The separation of powers principle is an important cornerstone of American political governance. America’s tripartite version of this principle – memorialized in the U.S. Constitution – allocates certain governing responsibilities among three branches: the legislative branch, which makes the laws; the judicial branch, which interprets the laws; and the executive branch, which enforces the laws. In theory, the system allows for the effective administration of government without centralizing too much power in a single body. In practice, government branches sometimes step on one another’s toes when confronting cross-jurisdictional issues.

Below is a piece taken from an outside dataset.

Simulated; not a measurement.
{"formula": "Sr2InSe4", "space_group": "P-1", "property": "spin–orbit splittings at the band edges", "method": {"name": "r²SCAN with spin–orbit coupling", "program": "dft", "known_error": "In our tests on 11 semiconductors with no atom heavier than tellurium, r²SCAN's split-off energies were typically 5% under the measured ones (in Carrier and Wei, arXiv:cond-mat/0403409), while its gaps are usually too narrow, and its spin splittings have had only one test against measurement (Sakano et al., arXiv:1205.3005)."}, "notes": ["The bands, and so the gap, were made self-consistent with spin–orbit coupling, with no atom moved.", "The crystal has an inversion, which with time reversal keeps every level twofold, so no band's spins are split.", "Coordinates of k are in the reciprocal axes of the conventional cell.", "The remaining notes are on the crystal's structure and ground state.", "The gap in r²SCAN+rVV10 is typically 20 to 30% too narrow, by our tests."], "structure": {"cell": {"a": 6.192, "b": 10.099, "c": 13.153, "alpha": 104.54, "beta": 90.32, "gamma": 90.75}, "sites": [["Sr", "2i", 0.2405, 0.0825, 0.3712], ["Sr", "2i", 0.2538, 0.6222, 0.4786], ["Sr", "2i", 0.2555, 0.4353, 0.1103], ["Sr", "2i", 0.2587, 0.8866, 0.8473], ["In", "2i", 0.1583, 0.8027, 0.105], ["In", "2i", 0.323, 0.2079, 0.698], ["Se", "2i", 0.0567, 0.3605, 0.31], ["Se", "2i", 0.2629, 0.2121, 0.8918], ["Se", "2i", 0.2422, 0.3311, 0.5583], ["Se", "2i", 0.2437, 0.0514, 0.1146], ["Se", "2i", 0.2449, 0.616, 0.9414], ["Se", "2i", 0.2596, 0.9477, 0.609], ["Se", "2i", 0.2513, 0.7466, 0.2824], ["Se", "2i", 0.4445, 0.3608, 0.3083]], "relaxed_in": "r²SCAN+rVV10", "starting_structure": "a guess, made by putting other elements into a known structure and scaling its cell"}, "values": {"r²SCAN_gap_without_the_coupling_eV": 1.21, "r²SCAN_gap_with_the_coupling_eV": 1.2, "valence_top_at": "near k = (0.46, 0, −0.46)", "conduction_bottom_at": "zone-boundary point k = (0.5, 0, 0)", "valence_spin_splitting_meV": 0, "valence_spin_splitting_coefficient_α_eV_Å": 0, "conduction_spin_splitting_meV": 0, "conduction_spin_splitting_coefficient_α_eV_Å": 0}, "ground_state": {"method": "r²SCAN+rVV10", "program": "dft", "energy_above_hull_meV_per_atom": 48, "magnetic_order": "none"}, "notes_on_the_results": {"notes": ["Without the coupling, neither edge is a threefold level that lies clear of the other bands, so no split-off energy is given."]}, "run_times": {"this_property": ["r²SCAN single point (28 atoms, 12 k-points): 43 s on 4 vCPUs (Intel Xeon).", "r²SCAN single point (28 atoms, 60 k-points): 56 s on 16 vCPUs (Intel Xeon).", "r²SCAN single point with band energies, 2 runs (28 atoms, 12 k-points): 28 s (bands at 52 k-points) and 69 s (bands at 68 k-points) on 16 vCPUs.", "r²SCAN+SOC single point with band energies (28 atoms, 12 k-points, with a search for the band edges over many further k-points): 51 s on 16 vCPUs (AMD EPYC).", "Together these used 57 vCPU-minutes."]}}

One example of branch collision can be seen in a recent Ninth Circuit Court of Appeals decision involving a wastewater treatment project in Oregon. In Stellar J Corp. v. Smith & Loveless, Inc., a Kansas-based company (Smith) agreed to construct and deliver a new wastewater unit and provide additional treatment equipment to another subcontractor (Stellar). 2014 WL 2884556 (2014) (unpublished opinion). At the time the subcontract agreement was executed, Smith did not have an Oregon contractor’s license. During the course of performance, Stellar terminated its agreement with Smith. It then sued Smith for failing to deliver on various terms of the subcontract agreement, claiming damages in excess of $300,000. In response, Smith alleged a number of counterclaims against Stellar, including breach of contract and unjust enrichment.
In the proceedings that followed, the courts had to determine whether an Oregon law prevented Smith from asserting its counterclaims against Stellar. The relevant portion of the statute stated:
[A] contractor may not perfect a construction lien, file a complaint with the Construction Contractors Board or commence an arbitration or court action for compensation for the performance of any work or for the breach of any contract for work that is subject to this chapter unless the contractor had a valid license issued by the board: (a) at the time the contractor bid or entered into the contract for performance of the work; and (b) Continuously while performing the work for which compensation is sought.
Or.Rev.Stat. § 701.131(1) (emphasis added).
Stellar argued that Smith was barred from asserting claims because it never had a valid license to do business in Oregon as the statute required. Smith countered that the language of the statute only prevented an unlicensed contractor from “commencing … a court action,” not from asserting counterclaims in an action that was already underway.
Affirming the trial court’s decision, the Ninth Circuit sided with Stellar. In an attempt to give effect to what it believed was the legislature’s intent, the Court reasoned that adopting Smith’s interpretation of the law would produce an absurd or unreasonable result. Although the literal meaning of the statute cut in favor of Smith’s position, the legislature’s intent to incentivize contractor registration would be undermined if unlicensed contractors were allowed to assert claims so long as they did not initiate the lawsuit themselves. Finding this to be the clear intent of the legislature, the Court held that the statute prevented unlicensed contractors from bringing claims and counterclaims in any court action.
In a dissenting opinion, one justice opined that the majority’s decision inappropriately undermined the role of the legislature. In going beyond the plain meaning of the statute’s language, the majority was substituting its own interpretation of the law for what the law’s wording actually required. Because the legislature did not choose to use more specific words describing the prohibitions against unlicensed contractors, the dissent reasoned that the Court should not read such prohibitions into the statute.
Comments: Oregon amended the statute in 2013 to explicitly prohibit all claims brought by unlicensed contractors. Although courts would have considerably less trouble interpreting the intent of the legislature on this matter today, the case illustrates the line that courts toe when engaging in statutory interpretation. Should courts seek to give effect to what they think the legislature intended? Or should they give more deference to the legislature’s choice of words and enforce the law as written?